Source: Standard Digital
Female Genital Mutilation has a direct correlation to early marriage, two social evil practices that stalk our society, despite the gains in the recent past.
These are some of the most harmful cultural practices that confront girls and women today, variously camouflaged as rites of passage, sexual purity or religious fulfillment. They have severe consequences on the victims’ health, education and their equality in society.
World Vision has argued that early marriage can have significant mental health impacts, such as anxiety and depression, occasioned by the physical implications, which can also include abuse and the social isolation experienced by child spouses, who are often removed from their families and withdrawn from school.
On the other hand, FGM violates the right to health, security and physical integrity of the person; the right to be free from torture and cruel, inhuman, or degrading treatment; and right to life when the procedure results in death. It interferes with healthy genital tissue and can affect a girl’s or a woman’s physical and mental. FGM is nearly always carried out on children and is therefore a violation of the rights of the child, as it causes irreparable damage and lifelong suffering to the child. In some communities, once a girl has undergone FGM, she is “ready” for marriage. This leads to termination of her education, early marriage, pregnancy and a vicious cycle of domestic violence and poverty.

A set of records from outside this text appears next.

Calculations on rutile TiO2 with 1 Al for Ti and 1 Cl for O in 16 formula units (lowest arrangement found, stress-free, space group Cm) with DFT-PBEsol (remark: not checked against measurements; the rutile cell can't hold a distortion that may lower it) yield a calculated bandgap energy of 1.98 eV.
Calculations on wurtzite-type AlN with boron substituted on 16.7% of the cation sites ((0001) film at 0% biaxial strain, one quasi-random Al40B8N48 cell) with r2SCAN+rVV10 (remark: the same calculation in HSE06 missed its lab check) yield a calculated bandgap energy (counting any defect levels) of 4.99 eV.
With DFT (r2SCAN), we obtain for polar orthorhombic (Pca21) Hf0.5Zr0.5O2 with Ce on 6.25% of the cation sites ((111) film at +2% biaxial strain, one quasi-random Hf15Zr15Ce2O64 cell) (remark: not checked against measurements) a calculated bandgap energy (counting any defect levels) of 2.26 eV.
With hybrid DFT (HSE06), we obtain for monoclinic HfO2, space group P21/c, doped with terbium (12.5% of cation sites) and containing 3.12% compensating oxygen vacancies (stress-free, one quasi-random Hf28Tb4O62 cell) (remark: not checked against measurements; 4f levels left out) a calculated bandgap energy (counting any defect levels) of 5.33 eV.
Calculations on anatase TiO2 with 1 Be for Ti and 1 interstitial Be in 16 formula units (lowest arrangement found, stress-free, space group P1) with DFT-PBEsol (remark: not checked against measurements) yield a calculated bandgap energy of 2.27 eV.
Calculations on t-ZrO2:Sc (P42/nmc) with 18.8% Sc on the cation sublattice and 4.69% charge-compensating V_O on the O sublattice (stress-free, one quasi-random Zr26Sc6O61 cell) with HSE06 on r2SCAN+rVV10 geometries (remark: not checked against measurements) yield a calculated bandgap energy (counting any defect levels) of 5.50 eV.
With HSE06 on r2SCAN+rVV10 geometries, we obtain for polar orthorhombic (Pca21) Hf0.5Zr0.5O2 with Ge on 6.25% of the cation sites ((001) film at -2% biaxial strain, one quasi-random Hf15Zr15Ge2O64 cell) (remark: not checked against measurements) a calculated bandgap energy (counting any defect levels) of 5.48 eV.
Calculations on P42/nmc-phase ZrO2 whose cation sites are 3.12% La and whose anion sites are 1.56% F (stress-free, one quasi-random Zr31LaO63F cell) with DFT (r2SCAN) (remark: not checked against measurements) yield a calculated bandgap energy (counting any defect levels) of 4.53 eV.
With HSE06 on r2SCAN+rVV10 geometries, we obtain for wurtzite Al0.75Sc0.25N with substitutional Zn (2.08% of cations) and substitutional O (2.08% of anions) (stress-free, one quasi-random Al35Sc12ZnN47O cell, uniform polarization reversal through the layered hexagonal structure) a calculated bandgap energy (at the transition state) of 3.14 eV.
With DFT-PBEsol, we obtain for (Mg, Nb)-codoped GaN in the rocksalt structure (25% and 12.5% of cation sites, respectively) (stress-free, one quasi-random Ga30Mg12Nb6N48 cell) (remark: the same calculation in HSE06 missed its lab check) a calculated bandgap energy (counting any defect levels) of 1.59 eV.
With HSE06 on r2SCAN+rVV10 geometries, we obtain for wurtzite-type Ga0.75Sc0.25N with lanthanum substituted on 2.08% of the cation sites (stress-free, one quasi-random Ga35Sc12LaN48 cell) (remark: this method missed its lab check) a calculated bandgap energy (counting any defect levels) of 3.56 eV.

At least 9.3 million girls and women in Kenya have undergone FGM, or 6.64 percent of an estimated 140 million girls and women cut worldwide.
In 2014, according to the Kenya Demographic and Health Survey, the national FGM prevalence stood at 21 per cent, down from 27 per cent in 2009, the highest drop in national FGM prevalence rates recorded in the world.
The survey indicates female circumcision is less common among younger women and is perhaps on the decline: 11 per cent of women aged between 15-19 years are circumcised compared with over 20 per cent among women over age 30. Over 40 per cent of women aged 45-49 are circumcised.
Further, education is a long-term tool to empower society to abandon harmful practices that add no value to lives, and, crucially, it delays marriage. Investing in girls’ education has significant benefits to them, their families and communities. The inclusion of FGM information in schools’ curricula, colleges and universities can be an effective long-term strategy in abandonment of the practice. It is an indication that we are beginning to confront what has been described by experts as the “persistence of traditional stereotypes of masculinity”, which pin girls and women to an outdated and selfish cultural environment of repression and contempt, with positive outcomes.
It has also been argued that the social drivers of FGM and early marriages’ harmful cultural practices included limited economic opportunities for women and girls, religious misconceptions, control of sexual activity and gender inequalities and norms. This puts similarities of the two in clear perspective.
Research shows investing in girls and women is the most effective investment, far beyond the individual women. Investing in women’s economic participation is a direct way to gender equality, poverty reduction and inclusive economic growth. When an additional 10 percent of girls go to school, a country’s Gross Domestic Product increases by 3 per cent. And by removing the barriers that prevent women from entering the labour market, work productivity increases by up to 25 per cent. At the individual level, women spend 90 per cent of their salary on their children and the health, education and well-being of their family while men only spend 30 to 40 per cent.
Girls and women constitute over half of the world’s population and contribute greatly to the world economy as consumers, employees and entrepreneurs. They deliver a large amount of unpaid work inside and outside their homes. Girls and women constitute the majority of the world’s poor, earn far less than men, work longer and are often much worse off when it comes to access to land, natural resources, education and health In this regard, Kenya has undertaken major socio-economic programmes that include the Women’s Enterprise Fund, the Youth Enterprise Fund and the Uwezo Fund, which have enabled women to access funds for starting or growing their business ventures without the burden of collaterals.
Kenya has also achieved almost 90 per cent of girls who complete primary education and has recorded an 89.5 per cent primary completion rate for girls as well as higher transition rates to secondary school. For society to experience progress, girls and women need their entitled equal opportunities.